Skip to content

nonducor/T1P02_Advanced_Finding_Lanes

Repository files navigation

Writeup Advanced Lane Finding

Note: This code requires Python 3.6.

Code overview

The code is divided in 4 files: proj.py: main file calibration.py: contains a class to calculate and record the calibration information image_analysis.py: contains classes and experimentation related to the image pre-processing for lane detection util.py: contains a set of classes related to a processing pipeline description

util.py

This file contains a basic infrastructure for defining a processing pipeline, able to do some simple branching. The base class is ImageProcessor, with 3 main subclasses:

  1. SimpleImageProcessor: wraps a simple image processing operation. The processing operation is done by the method process, that receives an image as input and outputs another image. It also contains the convenience method add, the returns a processing pipeline with this image processor as the first element and the added image processor as the second one.
- - - -
Tasks to perform —
[1] Please decide whether each statement agrees with the lane-finding writeup, answering yes or no and quoting the words that decide it. (a) The code is split across four files. (b) The code needs Python 2.7 to run. (c) The classes for describing a processing pipeline are in calibration.py.
[2] According to the lane-finding writeup, what is the base class of the processing pipeline infrastructure?
- - - -
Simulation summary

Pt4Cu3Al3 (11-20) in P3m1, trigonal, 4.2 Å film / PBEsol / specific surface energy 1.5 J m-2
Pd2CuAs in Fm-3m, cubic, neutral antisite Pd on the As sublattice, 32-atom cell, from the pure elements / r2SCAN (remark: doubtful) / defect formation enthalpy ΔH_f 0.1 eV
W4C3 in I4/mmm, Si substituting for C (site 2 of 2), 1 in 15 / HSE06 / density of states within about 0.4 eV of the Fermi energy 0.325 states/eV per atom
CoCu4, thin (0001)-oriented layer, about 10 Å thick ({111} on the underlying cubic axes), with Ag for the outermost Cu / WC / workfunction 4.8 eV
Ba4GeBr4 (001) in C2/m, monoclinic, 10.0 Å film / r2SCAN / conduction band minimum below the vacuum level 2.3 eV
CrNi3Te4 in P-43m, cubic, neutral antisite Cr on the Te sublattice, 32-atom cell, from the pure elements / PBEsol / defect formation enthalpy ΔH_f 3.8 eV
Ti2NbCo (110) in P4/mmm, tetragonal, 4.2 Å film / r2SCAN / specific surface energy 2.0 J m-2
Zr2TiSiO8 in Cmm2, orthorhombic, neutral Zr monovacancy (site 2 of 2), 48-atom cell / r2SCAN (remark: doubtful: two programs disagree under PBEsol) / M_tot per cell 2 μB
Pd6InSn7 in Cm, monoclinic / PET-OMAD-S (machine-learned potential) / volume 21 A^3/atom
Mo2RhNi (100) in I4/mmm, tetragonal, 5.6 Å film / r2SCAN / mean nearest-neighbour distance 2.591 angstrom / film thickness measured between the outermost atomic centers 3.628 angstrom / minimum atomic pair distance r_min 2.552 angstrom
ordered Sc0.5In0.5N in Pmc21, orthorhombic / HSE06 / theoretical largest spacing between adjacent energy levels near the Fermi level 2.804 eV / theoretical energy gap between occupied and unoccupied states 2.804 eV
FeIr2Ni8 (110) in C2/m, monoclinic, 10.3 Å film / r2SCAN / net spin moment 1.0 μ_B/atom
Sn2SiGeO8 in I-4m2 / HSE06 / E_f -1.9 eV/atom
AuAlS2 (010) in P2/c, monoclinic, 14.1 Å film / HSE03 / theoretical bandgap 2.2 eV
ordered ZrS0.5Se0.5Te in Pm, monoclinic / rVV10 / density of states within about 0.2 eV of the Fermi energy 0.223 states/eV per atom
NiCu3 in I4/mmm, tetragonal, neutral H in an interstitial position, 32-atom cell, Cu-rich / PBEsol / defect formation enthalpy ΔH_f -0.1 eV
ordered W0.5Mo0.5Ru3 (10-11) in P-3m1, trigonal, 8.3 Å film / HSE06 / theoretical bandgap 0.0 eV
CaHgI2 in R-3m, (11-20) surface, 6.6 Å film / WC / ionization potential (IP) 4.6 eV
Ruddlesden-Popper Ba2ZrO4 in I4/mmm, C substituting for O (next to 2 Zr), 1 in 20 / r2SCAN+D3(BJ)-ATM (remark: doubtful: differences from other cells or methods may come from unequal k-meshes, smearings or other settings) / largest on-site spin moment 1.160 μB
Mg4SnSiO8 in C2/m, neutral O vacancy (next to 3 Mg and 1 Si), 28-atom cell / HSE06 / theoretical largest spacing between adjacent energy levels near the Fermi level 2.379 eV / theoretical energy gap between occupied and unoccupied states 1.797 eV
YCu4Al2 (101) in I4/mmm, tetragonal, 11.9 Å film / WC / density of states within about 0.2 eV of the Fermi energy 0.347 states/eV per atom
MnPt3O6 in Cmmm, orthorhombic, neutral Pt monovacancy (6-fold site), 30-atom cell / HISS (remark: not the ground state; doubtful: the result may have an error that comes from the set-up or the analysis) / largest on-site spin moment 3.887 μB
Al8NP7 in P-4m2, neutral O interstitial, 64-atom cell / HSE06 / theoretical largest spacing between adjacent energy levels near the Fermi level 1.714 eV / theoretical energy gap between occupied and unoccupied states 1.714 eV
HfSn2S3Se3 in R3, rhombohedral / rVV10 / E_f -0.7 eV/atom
- - - -
Exercise results —
[1]
(a) Yes: "The code is divided in 4 files"
(b) No: "This code requires Python 3.6."
(c) No: "util.py: contains a set of classes related to a processing pipeline description"

[2] ImageProcessor.